The Malta Spitfires are back again... They're fitted with a high altitude supercharger and at anything over twenty-five thousand feet they just play cat and mouse with us.

At 28,000 feet the Spitfire could turn in an astonishingly narrow radius. We on the other hand, in the thin air of those altitudes had to carry out every maneuver with caution and at full power so as not to lose control.


Johannes Steinhoff, Messerschmitts Over Sicily, (Stackpole Books, 2004), pp. 97-98, 111.

Günther Rall commented on the Spitfire, having had the opportunity to fly various captured allied aircraft, as well as the Me 109G:

The Spitfire, too (referring to the P-38 with power ailerons), was a very maneuverable aircraft, very good in the cockpit."
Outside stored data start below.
Neural-network predictions for known or invented materials (not calculations):

MgGeO3 (space group R-3), Ti on Mg's site; ML-HSE (remark: further charges may be stable); transition level above valence band (+1/0): 4.60 eV
orthorhombic germanium(IV) sulfide (space group Pbca), vacant S site; ML-r²SCAN with HSE06 band edges (remark: further charges may be stable); transition level above valence band (+1/0): 0.64 eV
monoclinic Li2YSiN3 (space group Pm), F-on-Si substitution; ML-DD-RSH-CAM (remark: further charges may be stable); transition level above valence band (+1/0): 2.08 eV
zircon (ZrSiO4), P-on-Si substitution; ML-r²SCAN with HSE06 band edges (remark: further charges may be stable); transition level above valence band (+1/0): 5.50 eV
monoclinic stannic selenite (space group P21/c), N-on-O substitution; ML-r²SCAN with HSE06 band edges (remark: further charges may be stable); transition level above valence band (+1/0): 1.56 eV
triclinic calcium tin oxide (space group P-1), Al-on-Sn substitution; ML-r²SCAN with HSE06 band edges (remark: further charges may be stable); transition level above valence band (+1/0): 1.18 eV
orthorhombic HgCd2SeS2 (space group Cmc21), In-on-Cd substitution; ML-r²SCAN+rVV10 with HSE06 band edges (remark: further charges may be stable); transition level above valence band (+1/0): 1.37 eV
cubic lanthanum(III) oxide (space group Ia-3), interstitial O; ML-DD-RSH-CAM (remark: further charges may be stable); transition level above valence band (+1/0): 1.37 eV
monoclinic Sr2Zn2O2SeTe (space group P21), F-on-O substitution; ML-r²SCAN with HSE06 band edges (remark: further charges may be stable); transition level above valence band (+1/0): 2.63 eV
tetragonal GaAlP2 (space group P-4m2), vacant P site; ML-r²SCAN+rVV10 with HSE06 band edges (remark: further charges may be stable); transition level above valence band (+1/0): 1.45 eV
tetragonal GaInP2 (space group I-42d), P antisite on the In site; ML-r²SCAN with HSE06 band edges (remark: further charges may be stable); transition level above valence band (+1/0): 1.13 eV
orthorhombic In3GaO6 (space group Cmc21), In antisite on the Ga site; ML-DD-RSH-CAM (remark: further charges may be stable); transition level above valence band (+1/0): 1.20 eV
CaMgTe2 (space group Fm-3m), interstitial Te; ML-HSE (remark: further charges may be stable); transition level above valence band (+1/0): 0.36 eV
cubic BaTaF7 (space group Pa-3), interstitial F; ML-HSE (remark: further charges may be stable); transition level above valence band (+1/0): 1.52 eV
monoclinic Cu2HgSiSe3S (space group Cm), Gd-on-Cu substitution; ML-r²SCAN with HSE06 band edges (remark: further charges may be stable; 4f levels left out); transition level above valence band (+1/0): 1.06 eV
rhombohedral Li4Ta3PaO12 (space group R3), vacant O site; ML-DD-RSH-CAM (remark: further charges may be stable); transition level above valence band (+1/0): 5.51 eV
CrSi2 (space group P6222), S on Si's site; ML-HSE (remark: further charges may be stable); transition level above valence band (+1/0): 0.63 eV
monoclinic Ag2HgSnSeS3 (space group Cm), In-on-Hg substitution; ML-r²SCAN+rVV10 with HSE06 band edges (remark: further charges may be stable); transition level above valence band (+1/0): 0.76 eV
Pb2P2S6 (space group P21/c), S vacancy; ML-r²SCAN with HSE06 band edges (remark: further charges may be stable); transition level above valence band (+1/0): 0.68 eV
orthorhombic Cd4SeS3 (space group Pmn21), Co-on-Cd substitution; ML-r²SCAN+rVV10 with HSE06 band edges (remark: further charges may be stable); transition level above valence band (+1/0): 0.24 eV
LiFeMo3O8 (space group P3m1), Mo vacancy; ML-r²SCAN with HSE06 band edges (remark: further charges may be stable); transition level above valence band (+1/0): 0.87 eV
cubic In4AsP3 (space group P-43m), H interstitial; ML-HSE (remark: further charges may be stable); transition level above valence band (+1/0): 1.11 eV
Mn7Si3O14 (space group P21), interstitial Mn; ML-HSE (remark: further charges may be stable); transition level above valence band (+1/0): 2.27 eV
orthorhombic InGa2N3 (space group Cmc21), S-on-N substitution; ML-HSE (remark: further charges may be stable); transition level above valence band (+1/0): 2.16 eV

...Nicknamed Gustav, the BF 109G was well armed but not as light as the earlier E and F versions. Its more powerful engine meant higher power settings whose inital climb rate sent it soaring to 18,700 ft. in six minutes but at low speed the plane was difficult to handle. ...Most of us considered the 109G over-developed. Poor landing characteristics added to its woes.


Jill Amadio, Günther Rall: a memoir, (Tangmere Productions, Santa Ana, CA), pp. 148, 242.
 
KraziKanuK said:
...Nicknamed Gustav, the BF 109G was well armed but not as light as the earlier E and F versions. Its more powerful engine meant higher power settings whose inital climb rate sent it soaring to 18,700 ft. in six minutes but at low speed the plane was difficult to handle. ...Most of us considered the 109G over-developed. Poor landing characteristics added to its woes.

That is what I have heard by most people who have flown the 109.